As I note in the deck tech segment, the opponents I was finding in the 2-man queues weren’t really representative of what has been dominating the Daily Events lately. I have generally not frequented the Daily Events because my schedule makes it difficult to set aside 4 hours in a single evening to play MTGO with minimal interruptions. I think this deck is definitely viable in the online metagame, and if I can set aside some time I would absolutely give it a shot in a DE.
Some of the other Tezz players are abandoning the maindeck Leyline-Helm combo in recent iterations of the deck. During the Treasure Cruise era, it not only served as a combo victory condition but also created a lot of splash damage against decks that used the graveyard as a resource. Although not quite as big a deal with Cruise gone from the format, the graveyard is still in heavy use. Tarmogoyf, Tasigur, the Golden Fang, Dig Through Time, Deathrite Shaman, Snapcaster Mage, Cabal Ritual and other powerful graveyard-reliant spells remain format staples.

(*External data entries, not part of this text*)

| Compound | System | Functional | Remark | Result |
|---|---|---|---|---|
| NH₃* + F* → NH₂* + HF* step on the (110) surface of NiAl with mixed Al/Ni termination | - | rev-vdW-DF2 | not checked against measurements | reaction energy (each species adsorbed separately) 1.19 eV |
| SiHCl₂* dissociation to SiCl₂* + H* on Si-terminated IrSi(011) (cell axes ordered b < a < c) | - | r2SCAN+rVV10//rev-vdW-DF2 | not checked against measurements | reaction energy (each species adsorbed separately) -0.38 eV |
| CH₂NH₂* dissociation to CH₂* + NH₂* on Si-terminated TiSi₂ (C54) (111) | - | r2SCAN+rVV10//rev-vdW-DF2 | not checked against measurements | reaction energy (each species adsorbed separately) -0.63 eV |
| H–I bond cleavage in adsorbed HI on W(110), leaving H* and I* | - | RPBE//rev-vdW-DF2 | not checked against measurements | reaction energy (each species adsorbed separately) -2.34 eV |
| a-Al₂O₃ (7.2 OH/nm²) | reaction W(CO)6 → W(CO)5* + CO at a full inhibitor layer of aniline (bound by aniline + OH* → C6H6N* + H2O; 4.5 per nm²), less one molecule per cell,, 1.11 nm² cell | optB88-vdW//r2SCAN+rVV10 | not checked against measurements; one patch of a glass that a learned potential made; the slab has a lower form | reaction energy (from the separated reactants to the adsorbed products) 1.92 eV; reaction energy (from the separated reactants to the separated products) 2.05 eV |
| the reaction CH3NC* → CH3* + CN* on Mo/N-terminated β-Mo2N(001) | - | rev-vdW-DF2 | not checked against measurements | reaction energy (each species adsorbed separately) -0.23 eV |
| a-SiO₂ (4.1 OH/nm²) | reaction O-H* + HfCp(NMe2)3 → O-Hf(C5H5)(NMe2)2* + HNMe2 (HfCp(NMe2)3 = (cyclopentadienyl)tris(dimethylamido)hafnium) at a full inhibitor layer of butanoic acid (bound by nPrCOOH + OH* → C4H7O2* + H2O; 3.4 per nm²), less one molecule per cell,, 1.45 nm² cell | r2SCAN+rVV10 | not checked against measurements; one patch of a glass that a learned potential made; the slab has a lower form | reaction energy (from the separated reactants to the adsorbed products) -2.19 eV |
| decomposition of surface-bound cyclo[CH(SiI₂)CHCHCHCH] to surface cyclopentadienyl and surface SiI₂ on TaSi₂(10-12) terminated by Si | - | rev-vdW-DF2 | not checked against measurements | reaction energy (each species adsorbed separately) 0.47 eV |
| amorphous Si₄₂C₁₀O₆₄ cell representing H-free SiOC with 9 at.% C | reaction Si-C + HF → Si-F + H-C of one molecule with one Si-C bond, at one 1.89 Å bond picked as typical, with the attacked Si bonded to 2 O and 2 C, and the leaving C to 4 Si at angles of 82°, 112° and 120° to the bond | rev-vdW-DF2 on r2SCAN+rVV10 geometries | the same calculation in r2SCAN+rVV10 missed its lab check on reaction energies; the glass is a bond-switching model | reaction energy (from the free gas and the empty glass, negative if favourable) -0.14 eV |
| hydroxylated (0001) surface of hexagonal La₂O₃ with 10.0 OH groups per nm² | reaction aniline → NHPh* + H* (by N-H scission), 1.20 nm² cell | rev-vdW-DF2//r2SCAN+rVV10 | not checked against measurements; the product is barely a minimum; the slab has a lower form; the surface has many forms, and lower ones may exist | reaction energy (from the separated reactants to the adsorbed products) -0.57 eV |
| Cu2O(100) with 5.6 bridging OH per nm² (a model of copper's native oxide) | reaction O-H* + WCl5 → O-WCl4* + HCl, 1.43 nm² cell | HSE06-D3(BJ)//r2SCAN+rVV10 | not checked against measurements | reaction energy (from the separated reactants to the adsorbed products) -2.08 eV; reaction energy (from the separated reactants to the separated products) -1.82 eV; desorption energy of the gaseous product 0.26 eV |
| bare TiN(100) | reaction Ru(tmm)(CO)3 → Ru(tmm)(CO)2* + CO* (Ru(tmm)(CO)3 = tricarbonyl(trimethylenemethane)ruthenium) at a full inhibitor layer of pivalic acid (bound by tBuCOOH → C5H9O2* + ½ H2; 3.9 per nm²), less one molecule per cell,, 1.78 nm² cell | rev-vdW-DF2//r2SCAN+rVV10 | not checked against measurements | reaction energy (from the separated reactants to the adsorbed products) 2.16 eV |
| amorphous Si3N4 with 4.3 NH2 and 4.3 NH per nm² | etch step (*N)3SiF + HF(g) + H2O(g) → (*N)2SiF2 + *NH + H2O(g) (HF breaking the Si-N back bond, with H2O as the proton's relay), at the Si that starts bonded to F at 1.61, N at 1.74, N at 1.74 and N at 1.75 Å, whose 1.74 Å bond breaks, 1.16 nm² cell | HSE06-D3(BJ)//r2SCAN+rVV10 with a CCSD(T) cluster correction | not checked against measurements; its edge-sharing tetrahedra may be unusually reactive; one patch of a glass that a learned potential made; one site of one small amorphous model; the surface is metastable, as it has a lower form | reaction energy (from the separated reactants to the separated products) -1.09 eV; reaction energy (from the separated reactants to the adsorbed products, before desorption) -1.74 eV; desorption energy of the gaseous product 0.65 eV |
| *CHOH → *HCO + *H over Rh(211) | - | rev-vdW-DF2 | not checked against measurements | reaction energy (each species adsorbed separately) -0.31 eV |
| CH₂CHCH₂* + O* → CH₂CHCH* + OH* on Ir(211) | - | RPBE//rev-vdW-DF2 | not checked against measurements | reaction energy (each species adsorbed separately) 0.33 eV |
| bare molybdenum(110) | reaction MoCl5 → MoCl4* + Cl* at a full inhibitor layer of ethanethiol (bound by EtSH → C2H5S* + ½ H2; 5.9 per nm²), less one molecule per cell,, 1.54 nm² cell | r2SCAN+rVV10 | not checked against measurements; the inhibitors move aside, over an unknown barrier | reaction energy (from the separated reactants to the adsorbed products) -4.09 eV |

{"formula": "PbCo6Y12", "sg": "No. 204", "xc": "DFT (r2SCAN)", "magnetization M [Bohr magnetons per atom]": 0.03}
{"formula": "PtYSi2", "sg": "No. 71", "xc": "DFT (PBE)", "magnetization M [Bohr magnetons per atom]": 0.00}
{"formula": "HgAl2Te4", "sg": "I-4", "xc": "DFT (r2SCAN)", "magnetization M [Bohr magnetons per atom]": 0.00}
{"formula": "Lu2Co3Ir", "sg": "P63/mmc", "xc": "DFT (r2SCAN)", "magnetization M [Bohr magnetons per atom]": 0.00}
{"formula": "RbScHfO4", "sg": "P21/m", "xc": "hybrid DFT (HSE06)", "magnetization M [Bohr magnetons per atom]": 0.00}
{"formula": "MnKH3", "sg": "No. 194", "xc": "hybrid DFT (HSE06)", "magnetization M [Bohr magnetons per atom]": 0.00}
{"formula": "MgP2O5F2", "sg": "Fdd2", "xc": "DFT (PBE)", "magnetization M [Bohr magnetons per atom]": 0.00}
{"formula": "BeNiHfB3", "sg": "No. 38", "xc": "DFT (r2SCAN)", "magnetization M [Bohr magnetons per atom]": 0.00}
{"formula": "BaLa2NiO5", "sg": "P4/mbm", "xc": "DFT (PBE)", "magnetization M [Bohr magnetons per atom]": 0.00}
{"formula": "Mn2CsCl6", "sg": "No. 227", "xc": "DFT (PBE)", "magnetization M [Bohr magnetons per atom]": 1.00}
{"formula": "CdGd2Se4", "sg": "No. 122", "xc": "DFT (r2SCAN)", "magnetization M [Bohr magnetons per atom]": 0.00}
{"formula": "KCu2P", "sg": "R-3m", "xc": "hybrid DFT (HSE06)", "magnetization M [Bohr magnetons per atom]": 0.00}
{"formula": "Bi2Ge2Te5", "sg": "No. 12", "xc": "r²SCAN+D4", "magnetization M [Bohr magnetons per atom]": 0.00}
{"formula": "FeMnKS3", "sg": "No. 20", "xc": "DFT (r2SCAN)", "magnetization M [Bohr magnetons per atom]": 0.00}
{"formula": "Pd3CaAs2", "sg": "No. 191", "xc": "r²SCAN+rVV10", "magnetization M [Bohr magnetons per atom]": 0.00}
{"formula": "Ir2CoCaSi2", "sg": "No. 65", "xc": "DFT (r2SCAN)", "magnetization M [Bohr magnetons per atom]": 0.00}
{"formula": "KSnP", "sg": "R-3m", "xc": "r²SCAN+rVV10", "magnetization M [Bohr magnetons per atom]": 0.00}
{"formula": "WFeCsO5", "sg": "No. 144", "xc": "r²SCAN+rVV10", "magnetization M [Bohr magnetons per atom]": 0.00}
{"formula": "ThRbF5", "sg": "No. 63", "xc": "DFT (r2SCAN)", "magnetization M [Bohr magnetons per atom]": 0.00}
{"formula": "PdCs2I3Cl", "sg": "No. 38", "xc": "r²SCAN+rVV10", "magnetization M [Bohr magnetons per atom]": 0.00}
{"formula": "CdNiTi4", "sg": "No. 123", "xc": "DFT (PBE)", "magnetization M [Bohr magnetons per atom]": 0.00}
{"formula": "Zr5Mg2O12", "sg": "No. 2", "xc": "DFT (PBE)", "magnetization M [Bohr magnetons per atom]": 0.00}
{"formula": "Hf3YN4", "sg": "No. 65", "xc": "DFT (r2SCAN)", "magnetization M [Bohr magnetons per atom]": 0.00}
{"formula": "Al2PtIrY", "sg": "No. 107", "xc": "DFT (PBE)", "magnetization M [Bohr magnetons per atom]": 0.00}
{"formula": "BiNaS2", "sg": "No. 15", "xc": "r²SCAN+rVV10", "magnetization M [Bohr magnetons per atom]": 0.00}
{"formula": "KCuF4", "sg": "C2/c", "xc": "r²SCAN+rVV10", "magnetization M [Bohr magnetons per atom]": 0.00}
{"formula": "RaSr2I6", "sg": "P31m", "xc": "r²SCAN+rVV10", "magnetization M [Bohr magnetons per atom]": 0.00}
{"formula": "Co5BaSb3", "sg": "No. 63", "xc": "DFT (r2SCAN)", "magnetization M [Bohr magnetons per atom]": 0.76}
{"formula": "InRbCs2Cl6", "sg": "No. 225", "xc": "r²SCAN+rVV10", "magnetization M [Bohr magnetons per atom]": 0.00}
{"formula": "MnCo2CaO6", "sg": "No. 176", "xc": "DFT (r2SCAN)", "magnetization M [Bohr magnetons per atom]": 0.30}
{"formula": "RuDyB2", "sg": "No. 62", "xc": "DFT (PBE)", "remark": "4f moments left out", "magnetization M [Bohr magnetons per atom]": 0.00}
{"formula": "PbPtLaLi", "sg": "No. 216", "xc": "DFT (PBE)", "magnetization M [Bohr magnetons per atom]": 0.00}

Simulation summary

- zincblende CuI: HSE06, corrected for spin-orbit coupling formation energy from the elements -0.37 eV atom⁻¹ [measured: formation enthalpy = -67.8 kJ/mol (marshite, 298 K)]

Jace, the Mind Sculptor makes it into many decklists in place of the combo, or in place of Tezzeret the Seeker, but I don’t think Jace really does anything to shore up the bad matchups — either Tezzeret is more effective as a source of card advantage with the way this deck is built.
Some players have also tried a color splash, red or white being the most common. The deck has a glaring weakness to Null Rod, and no really good answers to it other than to try and win with planeswalker abilities. Gaining an answer to Null Rod might be worth a red splash, and adding Blood Moon to the deck sounds pretty spicy. But mana consistency is strained in a deck with 7 colorless-producing “Sol lands”, so it’s not an avenue I currently want to pursue.
This deck has a cult following of sorts, so if you’re one of its devoted fans, be sure to drop me a line in the comments and let me know which direction you’ve been taking your build!
Hi Rex,
great series as always. Just wanted to point out at about the 21-22min mark of match one game three you use talisman of dominance to tap for blue mana instead of colourless to pay for a dimir signet causing you to lose one life. I know it doesn’t end up mattering since you would have died to 2 bolts regardless but in a different game, one life could have cost you.